One-way asynchronous invocation - the method does not throw any exception and does not return any result:
public void gee()
The invocation is asynchronous and the process flow of the caller continues once the reified invocation has been received by the active object (in other words, once the rendezvous is finished).
Asynchronous invocation with future result - the return type is a reifiable type, and the method does not throw any exception:
public MyReifiableType baz()
In this case, a future object is returned and the caller continues its execution flow. The active object will process the reified invocation according to its serving policy, and the future object will then be updated with the value of the result of the method execution.
If an invocation from an object A on an active object B triggers another invocation on another active object C, the future result received by A may be updated with another future object. In that case, when the result is available from C, the future of B is automatically updated, and the future object in A is also update with this result value, through a mechanism called automatic continuation.
ProActive uses the Chapter 43, MOP: Metaobject Protocol to provide flexibility and configurability: it allows the addition of meta-objects for managing new required features. Moreover, the library also proposes a deployment framework, which allows the deployment of active objects on various infrastructures. The MOP architecture is represented in the next figure.
The library may be represented in four layers: IDE, programming model, deployment facilities, and non-functional features.
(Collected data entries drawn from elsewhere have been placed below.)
formula	symmetry	system	theory	remark	result
Cu2ZnSiSSe3	P1	neutral V_Se center (site 1 of 2), vs. pure elements, 40 atoms/cell	MACE-MPA-0 (machine-learned potential)	-	defect formation energy 2.5 eV
NbWMo (1 1 0)	I4mm	11.2 Å thin film	N12	doubtful: it includes the strain energy of another functional's geometry	surface energy per unit area 3.1 J m-2
Sc6As5Se	C2/m	-	PBEsol	-	volume per atom 20 Å³ per atom
TaNb3W5	Imm2	-	PET-OMat-S (machine-learned potential)	-	B0 235 GPa
Ni8Al	I4/mmm	(001) surface, 5.2 Å film	r2SCAN	-	calculated bandgap 0.0 eV
Nb7Mo	I4/mmm	(100) surface, 9.2 Å film	r2SCAN+D3(BJ)-ATM	-	near-Fermi-level density of states (DOS, window half-width ≈ 0.2 eV) 1.126 states/eV per atom
Rh5Si2Ge	Pbam	-	r2SCAN	-	ρ 9.794 g/cm³; average distance from each atom to its closest neighbor 2.382 Å; cell parameter a 5.391 Å; b 10.45 Å; c lattice constant 3.872 Å; Si–neighbour distance averaged over the 6 closest atoms 2.459 Å
Y5HfP6	C2/m	-	LDA	-	near-Fermi-level density of states (DOS, window half-width ≈ 0.4 eV) 0.179 states/eV per atom
Ga3AlSbAs3	Amm2	-	MACE-MPA-0 (machine-learned potential)	-	VRH shear modulus G 28.08 GPa; VRH Young's modulus 72.39 GPa; highest zone-center phonon frequency of the computed cell 333.6 1/cm; mixing enthalpy with respect to Amm2 Ga3AlSb4 and Amm2 Ga3AlAs4 32.47 meV per atom; Poisson's ratio (Voigt–Reuss–Hill average) 0.289; Vickers hardness HV from an empirical formula 4.239 GPa
H3GaNF3	C2	Al_Ga center, 1 out of 6	GW (G₀W₀@HSE06)	doubtful: the cells may differ in a second way, such as a distortion that only some of them made, so their differences needn't come from the stated change	calculated widest band gap in the vicinity of the Fermi level 10.41 eV; calculated electronic gap between occupied and empty levels 10.41 eV
Ti2RhC	R-3m	-	r2SCAN	-	volume per atom 13 Å³ per atom
Na2ZnGe2S6	Cc	-	r2SCAN	-	cell parameter a 7.306 Å; b 12.39 Å; c lattice constant 11.54 Å
Cs2Na4CuAgO4	Cmmm	-	DD-RSH-CAM	-	median energy of optical excitations 9.073 eV
YFeC	P42/mmc	neutral C vacancy, 24-atom cell	LDA	-	near-Fermi-level density of states (DOS, window half-width ≈ 0.4 eV) 0.951 states/eV per atom; spin polarization near EF -43.41 %; net spin magnetisation per cell 11.28 μ_B; largest local magnetic moment (spin contribution) 2.454 μ_B
MgLa2Cu3Zn4	P-4m2	neutral Cu vacancy (8-fold site), 30-atom cell	OFR2	doubtful: the cells may differ in a second way, such as a distortion that only some of them made, so their differences needn't come from the stated change	near-Fermi-level density of states (DOS, window half-width ≈ 0.4 eV) 0.703 states/eV per atom
Pd2B	Pnnm	Ti_Pd center, 1 out of 16	PBEsol	-	substitutional energy 0.3 eV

DFT results

When Rb3K3Hg3Te2Se in Imm2 (at 1 GPa) is calculated with PBEsol+D3, the calculated lowest direct bandgap is 1.796 eV. We ran PBEsol+D3(BJ) on ZnSe in R3m and found that its calculated lowest direct bandgap is 1.122 eV. In the lab, ZnSe (F-43m) shows a band gap of 2.71 eV (298 K). When Ca3STe2 in P-3m1 (on the lattice of Sr3STe2) is calculated with evGW0@r²SCAN, the calculated lowest direct bandgap is 3.573 eV. We ran r²SCAN0 on Cd4 S1 Te4 Zn1 in R3m ((11-20)-plane biaxial strain: -1%) and found that its calculated lowest direct bandgap is 2.074 eV, its energy difference ΔE with respect to the unstrained lattice is 1.579 meV atom⁻¹ and its half-trace of the in-plane stress tensor (compression negative) is -0.803 GPa. We ran r2SCAN on K1 Nb3 O10 Sr2 in P4/mmm and found that its calculated lowest direct bandgap is 2.374 eV. We ran DD-RSH-CAM on wurtzite ZnTe and found that its calculated lowest direct bandgap is 2.480 eV. When ZnTe (P63mc) is measured, the band gap is 2.3 eV (nanostructure, micro-photoluminescence of single nanowires at room temperature). We ran HSE06 on Ba1 Hg1 O2 in P63/mmc and found that its calculated lowest direct bandgap is 4.026 eV. We ran DD-RSH-CAM+SOC on zircon LuVO4 (under uniaxial strain of +2% in the [110] direction) and found that its calculated lowest direct bandgap is 6.086 eV. As measured, unstrained LuVO4 (I41/amd) has a band gap of 3.76 eV (optical absorption). When Pt2 S1 Se5 Zr1 in Cm is calculated with HISS, the calculated lowest direct bandgap is 1.657 eV. When Hf1 In1 Ir1 Mg1 in F-43m is calculated with DD-r²SCANH, the calculated lowest direct bandgap is 1.724 eV. We ran GW (G0W0 from HSE06) on O5 Sb1 V1 in P4/nmm and found that its calculated lowest direct bandgap is 4.645 eV. We ran mBEEF on half-Heusler TiPtGe ((001)-plane biaxial strain: +1.6%) and found that its calculated lowest direct bandgap is 1.857 eV. When Ba1 S4 Sc4 Se4 Sr1 in C222 (under an applied pressure of 4 GPa) is calculated with BEEF-vdW, the calculated lowest direct bandgap is 2.208 eV. When HfRuAl2 in F-43m (on the lattice of TiRuAl2) is calculated with MN12-SX, the calculated lowest direct bandgap is 0.721 eV. We ran sX-LDA on Cd1 Mg2 S4 Zn1 in R3m and found that its calculated lowest direct bandgap is 2.078 eV. We ran HSE06 on O6 Si2 Sn1 in Ima2 and found that its calculated lowest direct bandgap is 5.322 eV. When Ba2 I2 Mg1 Se2 in I4/mmm (keeping the Ba2MgS2I2 lattice) is calculated with LDA, the calculated lowest direct bandgap is 2.024 eV. We ran HSE06 on B2 Ga1 In1 N4 in I-42m (under uniaxial strain of -1.6% in the [001] direction) and found that its calculated lowest direct bandgap is 3.431 eV. We ran r²SCAN0 on Al3 In1 P2 Sb2 in R3m ((0001)-plane biaxial strain: +1%) and found that its calculated lowest direct bandgap is 2.044 eV. When Mg2 S3 Te1 Zn2 in P3m1 (keeping the Cd2Zn2S3Te lattice) is calculated with HSE06, the calculated lowest direct bandgap is 1.038 eV. We ran PBEsol on zincblende CdSe (under uniaxial strain of +1.5% in the [110] direction) and found that its calculated lowest direct bandgap is 0.435 eV. In experiments on unstrained CdSe (zincblende, F-43m), the band gap is 1.67 eV. When zinc-blende SiGe in F-43m (+1.2% biaxial strain in the (111) plane) is calculated with mBJ, the calculated lowest direct bandgap is 2.093 eV. We ran M06-SX on Al2 As4 Ga3 Sb1 in Imm2 and found that its calculated lowest direct bandgap is 1.412 eV. When Ca3In2O6 in I4/mmm is calculated with DD-RSH-CAM, the calculated lowest direct bandgap is 4.713 eV.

ProActive offers IC2D, an interactive graphical enviroment for remote monitoring and control of distributed applications. Due to the fact that it uses the standard (starting with the J2SE platform 5.0) Java Management Extensions (JMX) technology in order to monitor distribution, IC2D can be deployed without requiring changes to the JVM or Java.
The programming model consists of the active objects model which offer asynchronous communication, typed group communication, and the object-oriented SPMD programming paradigm. In addition to the standard object oriented programming paradigm, ProActive also proposes a component-based programming paradigm, by providing an implementation of the Fractal component model geared at Grid computing.
The deployment layer includes a deployment framework; it is detailed in Part V, “Deployment And Virtualization”, and it allows the creation of remote active objects on various infrastructures. A scheduler is also proposed to manage the deployment of jobs. The load-balancing framework uses the migration capabilities to optimize the placement of the distributed active objects.
Non-functional features include a transparent fault-tolerance mechanism based on a communication-induced check-pointing protocol, a security framework for communications between remote active objects, migration capabilities for the mobility of active objects, a mechanism for the management of exceptions, a complete distributed garbage collector for active objects, and a mechanism for wrapping legacy code, notably as a way to control and interact with MPI applications.
In the communication layer several protocols are provided for the communication between active objects: Java RMI as the default protocol, SSH, HTTP, tunneled RMI. It is also possible to export active objects as Web Services, which can then be accessed using the standard SOAP protocol. A file transfer mechanism is also implemented; it allows the transfer of files between active objects, for instance to send large data input files or to retrieve results files. ProActive also provides a peer-to-peer (P2P) infrastructure that allows for starting computations on P2P networks by using a dynamic overlay network of JVMs. Under this framework, peers can dynamically join the network and participate in the computations.